Everything is passed by reference. Everything is an object, too.

Answer 2

It passes everything by reference. Even when you specify a numeric value, it is a reference against a table containing that value. This is the difference between static and dynamic languages. The type stays with the value, not with the container, and variables are just references towards a "value space" where all values live. You can assume this value space containing all the possible immutable objects (integers, floats, strings) plus all the mutable ones you create (lists, dicts, objects).

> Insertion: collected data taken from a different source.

Estimates from a network trained on simulations for materials that may not exist.

compound & symmetry & case & functional & remark & result \\
\hline
SrBi$_{2}$Sb$_{2}$O$_{9}$ & Cmc2$_{1}$, #36 & - & ML-r2SCAN+rVV10 & - & bulk modulus K 102 GPa \\
Sr9Sm2Rh2S13O6 & P212121 & Sr migration by the vacancy mechanism, charge: 2, path: the easiest & ML-r2SCAN on a learned potential's paths & - & migration barrier E$_{m}$ 1.1 eV \\
SrPb & I4/mmm, #139 & - & ML-r2SCAN & - & bulk modulus K 32 GPa \\
Rb$_{3}$In$_{8}$AgSb$_{4}$S$_{8}$ & I$\bar{4}$m2, #119 & - & ML-r2SCAN+rVV10 & - & average lattice thermal conductivity κ$_{L}$ at 300 K without isotope scattering (Boltzmann transport equation, r2SCAN) 0.8 W/(m K) \\
Zr$_{20}$ZnCo$_{3}$BN$_{13}$ & Cmcm, #63 & - & ML-PBEsol & - & resistivity ρ at 300 K 75 micro-ohm cm \\
Ni alloyed with Au (T = 650 K) & - & - & ML-r2SCAN & - & Gibbs free energy of grain boundary segregation -0.6 eV \\
Zr$_{5}$In$_{2}$Te$_{2}$ & Cmce, #64 & zirconium vacancy migration, path: the easiest & ML-r2SCAN on a learned potential's paths & - & migration barrier E$_{m}$ 1.6 eV \\
Ag$_{2}$MgSnSeS$_{3}$ & Cm, #8 & - & ML-GW (G₀W₀@HSE06) & - & estimated energy band gap 1.9 eV \\
Cs$_{2}$Hf(BrO$_{3}$)$_{6}$ & R$\bar{3}$, #148 & - & ML-r2SCAN & without LO-TO splitting & highest optical phonon frequency at Γ 894 1/cm \\
amorphous In70Pd17W13 oxide & - & - & ML-r2SCAN & a learned potential made the glass & ε$_{s}$ 17 \\
Ba$_{3}$InBi & C2/m, #12 & (401) facet & ML-r2SCAN+rVV10 & - & specific surface energy 0.5 J/m2 \\
Ca$_{2}$Hf$_{7}$O$_{16}$ & R$\bar{3}$, #148 & niobium on the hafnium site & ML-DD-RSH-CAM & further charges may be stable & charge-state transition level (0/+) referenced to the VBM 4.6 eV \\
β-Al0.25In0.5Ga1.25O3/β-In0.25Ga1.75O3 on β-Al0.25In0.25Ga1.5O3(010) & - & - & an ML model of a dielectric-dependent hybrid+SOC & this method failed a lab check & conduction band discontinuity ΔE$_{c}$ (positive if higher in the second layer) 0.0 eV \\
a-HfO$_{2}$–InSb interface & - & - & ML-r2SCAN with hybrid band edges & a learned potential made the glass; this method failed a lab check & conduction-band offset ΔE$_{c}$ (barrier for electrons) 3.2 eV \\
amorphous Se82Mg18 oxide & - & - & ML-r2SCAN & a learned potential made the glass & formation energy E$_{f}$ -1.7 eV/atom \\
Hf4GeC2 & P63/mmc & (0001) surface & ML-r2SCAN & - & electron work function 4.8 eV \\
Al & P6$_{3}$/mmc, #194 & single manganese impurity atom & ML-r2SCAN & - & solution energy E$_{sol}$ (elemental solute reference) -0.5 eV \\
RbPI3 & P21/c & (001) surface & ML-r2SCAN+rVV10 & - & VBM depth below vacuum 5.7 eV \\
LuBiSb$_{2}$Se$_{6}$S$_{2}$ & C2, #5 & - & ML-r2SCAN & - & r2SCAN high-frequency relative permittivity 10 \\
C$_{7}$H$_{9}$CuIN & C2/c, #15 & (241) facet, from the bulk band edges & ML-HSE06 & - & VBM depth below vacuum 5.3 eV \\
ZnInAsS & R3m & temperature: 300 & ML-r2SCAN & - & average lattice thermal conductivity κ$_{L}$ at 300 K without isotope scattering (Boltzmann transport equation, r2SCAN) 9 W/(m K) \\
La$_{0.5}$Y$_{0.5}$Al$_{0.5}$Sc$_{0.5}$O$_{3}$–YGaO$_{3}$ heterointerface, (001) orientation, at the in-plane lattice constant of SrSnO$_{3}$ & - & - & an ML model of a dielectric-dependent hybrid+SOC & this method failed a lab check & valence band discontinuity ΔE$_{v}$ (positive if higher in the first layer) 0.0 eV \\
Os (10$\bar{1}$0)/ML PtS$_{2}$ & - & - & ML-r2SCAN+rVV10 & - & unrelaxed interfacial cleavage energy 3.0 J/m2 \\
HgMn2Se2S & Cmc21 & (310) surface & ML-r2SCAN+rVV10 & - & specific surface energy 0.5 J/m2 \\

Of course, their existence is made concrete only when you involve them (that means, if you never use the number 42 in your program, no allocated space exist for the value 42 in the "value space")

It does that because the number it is referring to is a immutable object. 4 is 4 no matter what.

def foo(num): # here, num is referring to the immutable entity 4
    num *= 2  # num now refers to the immutable entity 8

a = 4        # a now is pointing to the immutable entity 4
foo(a)       # a is still referring to the same entity 4

print(a)     # prints what a refers to, still 4

However, if you do this

def foo(l):      # here, l refers to the list it receives
    l.append(5)  # the list is appended with the number 5

a = []       # a now is pointing to a specific mutable list 
foo(a)       # a is still referring to the same specific mutable list

print(a)     # prints what a refers to, the specific mutable list which now contains [5]

Answer 3

In response to your edit, it is because integers are immutable in Python. So a is not changed for the same reason it is not changed when running this code:

a = 4
num = a
num *= 2
print(a)

You aren't changing num (and therefore a) in place, you are creating a new number and assigning it to num.

Answer 4

Arguments are actually passed by value. The function is passed the object the variable refers to, not the variable itself. A function cannot rebind a caller's variables. A function cannot change an immutable object, but can change (request changes to) a mutable one.

Answer 5

There is disagreement on terminology here. In the Java community, they say that everything is passed by value: primitives are passed by value; references are passed by value. (Just search this site for Java and pass by reference if you don't believe this.) Note that "objects" are not values in the language; only references to objects are.

The distinction that they use is that, in Java, when you pass a reference, the original reference variable in the caller's scope can never be changed (i.e. made to point to a different object) by the callee, which should be possible in pass by reference. Only the object pointed to by the reference may be mutated, but that is irrelevant.

Python values work the exact same way as references in Java. If we use the same definition, then we would say that everything in Python is a reference, and everything is passed by value. Of course, some in the Python community use a different definition.

The disagreement on terminology is the source of most of the confusion.

Since you mention C++, the Python code you have would be equivalent to something like this in C++:

void foo(const int *num) {
    num = new int(*num * 2);
}

const int *a = new int(4);
foo(a);

print(a);

Note that the argument is a pointer, which is most similar to references in Java and Python.

Answer 6

This is not really about the function call semantics but the assignment semantics. In Python assignment is done by rebinding the reference, not by overwriting the original object. This is why the example code prints 4 instead of 8 - it has nothing to do with mutability of objects as such, more that the *= operator is not a mutator but a multiplication followed by an assignment. Here the num *= 2 is essentially rebinding the 'num' name in that function to a new object of value 'num * 2'. The original value you passed in is left unaltered throughout.